The first big warning sign that the issue would inflame, polarize, and even energize blacks within and without the black pulpit came in 1997 when the Green Bay Packers perennial all-pro defensive end Reggie White, an ordained minister, touched off a firestorm of protest from gay groups with a rambling, hour- long talk to the Wisconsin legislature in which he took a huge swipe at gay rights and gay marriage. He later barnstormed through several Mid-Western cities pushing the anti-gay gospel at pro-family rallies.
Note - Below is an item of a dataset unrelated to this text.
Simulation summary

1. Ni2MnSe4 [C2/m]: DFT-r2SCAN stiffness matrix element C44 35.2 GPa, stiffness matrix element C55 28.6 GPa, stiffness matrix element C66 23.9 GPa, stiffness matrix element C15 -5.7 GPa, stiffness matrix element C25 -1.2 GPa, stiffness matrix element C35 -6.0 GPa
2. Gd2Co3Zn14 [R-3m]: DFT-r2SCAN modulus of rigidity 55.8 GPa, Young modulus 141 GPa, lateral contraction ratio ν 0.27, density 8.21 g/cm³, bulk modulus (K) 101 GPa, elastic anisotropy index Aᵁ 0.14
3. CaNiIO6 [P312]: DFT-r2SCAN absolute value of the spin moment μS at the Ni site (SOC included) 0.85 Bohr magnetons, total spin magnetic moment with spin-orbit coupling 1.00 μB per formula unit
4. Pd3AuB [Pm-3m]: DFT-r2SCAN cell volume per atom 14.4 Å³ per atom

Before his untimely death in 2005, White apologized for his anti-gay remarks, but he was unrepentant in his view about homosexuality. He was a conservative black minister and homosexuality still violated his biblical conception of the proper roles for men and women. In defying the canons of political correctness, White became the first celebrity black evangelical to say publicly what many black religious leaders said and believed privately. Few blacks joined in the loud chorus that condemned his remarks.

A year before White’s outburst, a Pew Poll measured black attitudes toward gay marriage and found that blacks by an overwhelming margin opposed it. A CNN poll eight years later showed that anti-gay attitudes among blacks had not changed much since then. At a tightly packed press conference in October 2003, five of Michigan’s top black prelates publicly called on the state legislature to amend the state constitution to define marriage as between a man and a woman. The ballot measure passed in November, and more than fifty percent of blacks backed it.

The same year the conservative Virginia based Alliance for Marriage corralled a handful of top black preachers to plop their name on the Alliance’s letterhead and tout the Alliance’s anti-gay rights agenda. The Alliance’s biggest catch has been Walter Fauntroy. His civil rights and Democratic Party credentials were impeccable. He had marched and gone to jail with Dr. Martin Luther King, Jr. and was a founder of the Congressional Black Caucus. He not only endorsed the group’s drive for a constitutional amendment outlawing gay marriage, he was a leading Alliance board member, Fauntroy fumed at any talk that he was a stooge of the Republicans, that he was a turncoat Democrat, and a Bible spouting homophobe, or that he had shamefully betrayed the egalitarian message of Dr. King. “Only fools are going to be diverted to voting for a Republican on the question of gay marriage, and we’re not fools.”

Yet even a fool might see that it mattered little whether Fauntroy personally abandoned the Democratic Party, or even encouraged other blacks to do that. His name on the masthead of the group that was a stalking horse in the conservative family values war was a coup for the GOP. That also sent a shiver through the ranks of its implacable foe, the NAACP. A foe that is, on all issues involving race, politics, and social justice. But gay rights was another matter.

At the group’s convention in July 2004, there was some talk of taking a delegate vote to put the organization firmly on record backing gay rights. It didn’t get far. Reverend Julius Caesar Hope, the head of the NAACP’s religious affairs department, warned that a resolution to back gay marriage “would make some serious problems. I would think the membership would be overwhelmingly against it, based on our tradition in the black community.”

Seven months before the November 2004 presidential election, a legion of black churchmen staged a rally on Capitol Hill, “We believed that we are faced with a challenge,” Bishop Paul Morton thundered to the crowd, “God versus same-sex marriage and we will not compromise in that area.” A day later an AME convention forbade its ministers from performing same-sex marriages.

Gay rights, and especially gay marriage, advocates had a big uphill battle to convince blacks that tolerance didn’t begin and end with race alone. The Democrats and civil rights groups had no real defense against the anti-gay phobia among black Christian groups and blacks that weren’t of the faith but still loathed gay marriage.

Nonetheless, the Reverend Meredith and the few black ministers that preach a message of tolerance even as their church’s hemorrhage with dwindling memberships and collections should be applauded. That’s the true Christian message; a message that many Christians seem to have forgotten.